RBF Pinning with Counterparties and Competing Interest



Summary:

In a discussion regarding the recent attacks on the Lightning Network (LN), Bastien Teinturier suggested using independent pay-to-preimage transactions as a technical solution. However, David Harding pointed out that this approach may lead to incentive issues and centralization. Miners who hide the preimage transaction in their mempool would have to be accomplices with the attacker, which could lead to a bidding war for the honest users, ultimately leading to the loss of money. Additionally, information about a node's mempool is partly trusted, and this could create a reputation-based centralizing force that pushes individual miners towards well-established pools.
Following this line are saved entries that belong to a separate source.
Calculated properties

Calculations on Al2F3 (C2/m) with MS2 (remark: doubtful: it includes the strain energy of another functional's geometry) yield an E_f of -2.38 eV atom⁻¹.
With PBEsol+DMFT, we obtain for Zn2Pt2Co2ZrHf (P-4m2) a maximum dynamically screened moment of a d shell in the paramagnetic state of 0.716 μ_B, a largest instantaneous d-shell moment m_inst of 1.513 μ_B and a quasiparticle mass renormalisation of 2.152.
Calculations on CdAu5 (P-62m) with SevenNet-l3i5 (machine-learned potential) yield a stiffness matrix element C44 of 9.30 GPa, a Poisson's ratio from the Hill-averaged bulk and shear moduli of 0.453, an isotropic aggregate VP of 2.857 km/s, a S-wave velocity of the polycrystalline material of 0.842 km/s and a ΘD (elastic) of 107.9 K.
With r2SCAN, we obtain for Hg2CdMgSe4 (I-42m) ((110)-plane biaxial strain: +3%) an E_strained − E_unstrained of 11.89 meV per atom and a mean in-plane stress (negative in compression) of 2.271 GPa.
With PBEsol, we obtain for HfCs2F4I2 (I4/mmm) an atomic volume of 32.9 Å³/atom.
With PBEsol, we obtain for Rh2USi2 (Fmmm) ((110)-plane biaxial strain: +0.75%) a maximum distance from Si to its first-shell neighbors of 2.399 Å and a perpendicular strain ε⊥ along the (110) normal of -0.350 %.
Calculations on InSc2LuN4 (P2/m) with r2SCAN yield an atomic volume of 12.3 Å³/atom.
Calculations on anticotunnite magnesium silicide with SOGGA yield a density of states within about 0.4 eV of the Fermi energy of 0.236 states/eV per atom.
Calculations on PbGeP2 (I-42d) with PET-MAD-S 1.6 (machine-learned potential) (remark: without LO-TO splitting) yield a highest phonon wavenumber at q = 0 (without LO–TO splitting) of 371 1/cm.
With r2SCAN, we obtain for Pt2CoW (I4/mmm) (ISPIN = 1) a density of states within about 0.4 eV of the Fermi energy of 1.086 states/eV per atom.
With PBEsol, we obtain for tetragonal bilayer strontium ruthenate ((110)-plane biaxial strain: -1%) a magnetic moment per atom of 0.30 μB per atom.
Calculations on AlYCl6 (C2) with v2-sregTM yield a computed Eg (direct) of 4.826 eV.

DFT results

According to PET-OMat-S (machine-learned potential), Pb3SnSe4 [Cmmm] has a G_VRH of 22.68 GPa, an isotropic Young's modulus in the Voigt–Reuss–Hill (VRH) scheme of 58.04 GPa, a ν_VRH of 0.280, a longitudinal wave velocity of the polycrystalline aggregate of 3.158 km s⁻¹, a transverse wave speed cT in a polycrystalline solid of 1.746 km s⁻¹ and a Debye temperature (elastic) of 187.5 K.

According to PET-MAD-S 1.6 (machine-learned potential), Ga3AlN2P2 [Cmm2] has a G_VRH of 68.32 GPa and an isotropic Young's modulus in the Voigt–Reuss–Hill (VRH) scheme of 171.9 GPa.

At the MACE-MPA-0 (machine-learned potential) level, AgScOS [P3m1] shows a G_VRH of 15.56 GPa, an isotropic Young's modulus in the Voigt–Reuss–Hill (VRH) scheme of 43.50 GPa, a C11 of 103.4 GPa, a C12 of 69.19 GPa, a C13 of 52.05 GPa and a C33 of 93.19 GPa.

According to DFT-PBE, Sn2CSi5 [Cm, #8] has a G_VRH of 22.70 GPa and an isotropic Young's modulus in the Voigt–Reuss–Hill (VRH) scheme of 62.17 GPa.

At the GFN1-xTB (tight binding) level, fluorite-type CoSi2 shows a G_VRH of 43.17 GPa, an isotropic Young's modulus in the Voigt–Reuss–Hill (VRH) scheme of 119.6 GPa, a C11 of 216.8 GPa, a C12 of 151.9 GPa, a C44 of 52.24 GPa and a ν_VRH of 0.385. Experimentally, it has a Young's modulus of 160 GPa, a C11 of 225 GPa (single crystal, 298 K, ultrasonic), a C12 of 138 GPa (single crystal, 298 K, ultrasonic) and a C44 of 84 GPa (single crystal, 298 K, ultrasonic).

According to SevenNet-l3i5 (machine-learned potential), ordered AlP0.75As0.25 [Amm2, #38] has a G_VRH of 38.45 GPa, an isotropic Young's modulus in the Voigt–Reuss–Hill (VRH) scheme of 99.77 GPa, a ν_VRH of 0.297, an empirical-model Hv of 5.806 GPa, a longitudinal wave velocity of the polycrystalline aggregate of 7.057 km s⁻¹ and a transverse wave speed cT in a polycrystalline solid of 3.790 km s⁻¹.

According to DFT-PBE, MgSiN2 [P3m1] has a G_VRH of 82.14 GPa, an isotropic Young's modulus in the Voigt–Reuss–Hill (VRH) scheme of 208.3 GPa, a C11 of 285.2 GPa, a C12 of 103.7 GPa and a C13 of 64.44 GPa. Experiment gives MgSiN2 (Pna21) a shear modulus of 113 GPa (powder) and a Young's modulus of 281 GPa (ceramic).

At the rev-vdW-DF2 level, rhombohedral graphite (C) [R-3m] (started as C2/m) shows a G_VRH of 115.8 GPa, an isotropic Young's modulus in the Voigt–Reuss–Hill (VRH) scheme of 279.5 GPa, a ΔE vs. the cubic diamond phase of -42.39 meV/atom and a ν_VRH of 0.207. Experimentally, C (diamond, Fd-3m) has a shear modulus of 540 GPa, a Young's modulus of 1100 GPa and a Poisson's ratio of 0.07 (indenter).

rVV10 gives Ge2Te3 (space group P-31m) a formation enthalpy of 0.0 eV/atom.

mBEEF predicts that Zr2FeIn (space group P4/mmm) (remark: doubtful: it relaxed to a cell whose proportions differ from the given one's by over 8%) has a formation enthalpy of -0.3 eV/atom.

r²SCAN+D3(BJ) gives MgGa2Se2Te2 (space group C2) a formation enthalpy of -0.7 eV/atom.

RPA@r²SCAN predicts that Ti2VSi2Ge (space group Cmmm) has a formation enthalpy of -0.4 eV/atom.

optB88-vdW gives ScNb3Zr2 (space group P-62m) (remark: doubtful: it includes the strain energy of another functional's geometry) a formation enthalpy of 0.2 eV/atom.

vdW-DF2 predicts that Ti2W2C3 (space group Imm2) (remark: doubtful: it includes the strain energy of another functional's geometry) has a formation enthalpy of -0.4 eV/atom.

vdW-DF3-opt2 predicts that In4P3As (space group P3m1) has a formation enthalpy of -0.2 eV/atom.

PET-OMAD-S (machine-learned potential) gives Cs2MgPbS4 (space group I-42m) a formation enthalpy of -0.9 eV/atom.

AM05 predicts that ZrPdSn (space group P63mc) has a formation enthalpy of -0.8 eV/atom.

PET-OMat-S (machine-learned potential) predicts that Lu2NiZnSi2 (space group Pmm2) has a formation enthalpy of -0.7 eV/atom.

PBEsol gives Li2ZnSnS4 (space group I-42m) a formation enthalpy of -0.9 eV/atom.

PET-MAD-S 1.6 (machine-learned potential) predicts that Hg4S2SeTe (space group I-42m) has a formation enthalpy of -0.2 eV/atom.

Harding suggested using independent pay-to-preimage transactions, as anyone who knows the preimage can mine the transaction, thereby eliminating reputational advantage or direct economies of scale. Moreover, if the defense is effective, the attack should rarely happen, and it should not have a significant effect on mining profitability. However, ZmnSCPxj noted that pay-to-preimage doesn't work with PTLCs, and Harding called for making pay-to-revealed-adaptor-signature possible using something like OP_CHECKSIGFROMSTACK. Regarding whether off-chain nodes should be heavily invested in on-chain operations, Harding said he didn't see how eltoo would help, as this problem involved an abuse of the final state. He added that from the perspective of a single LN node, it might make more sense to get the information and not share it, increasing security and allowing for lower routing fees compared to competitors. However, ignoring concerns about mining centralization, from the perspective of just the Lightning Network, investing in running nodes in mining pools to learn about attackers' txs and potentially share discovered preimages with the network off-chain doesn't sound unreasonable to him.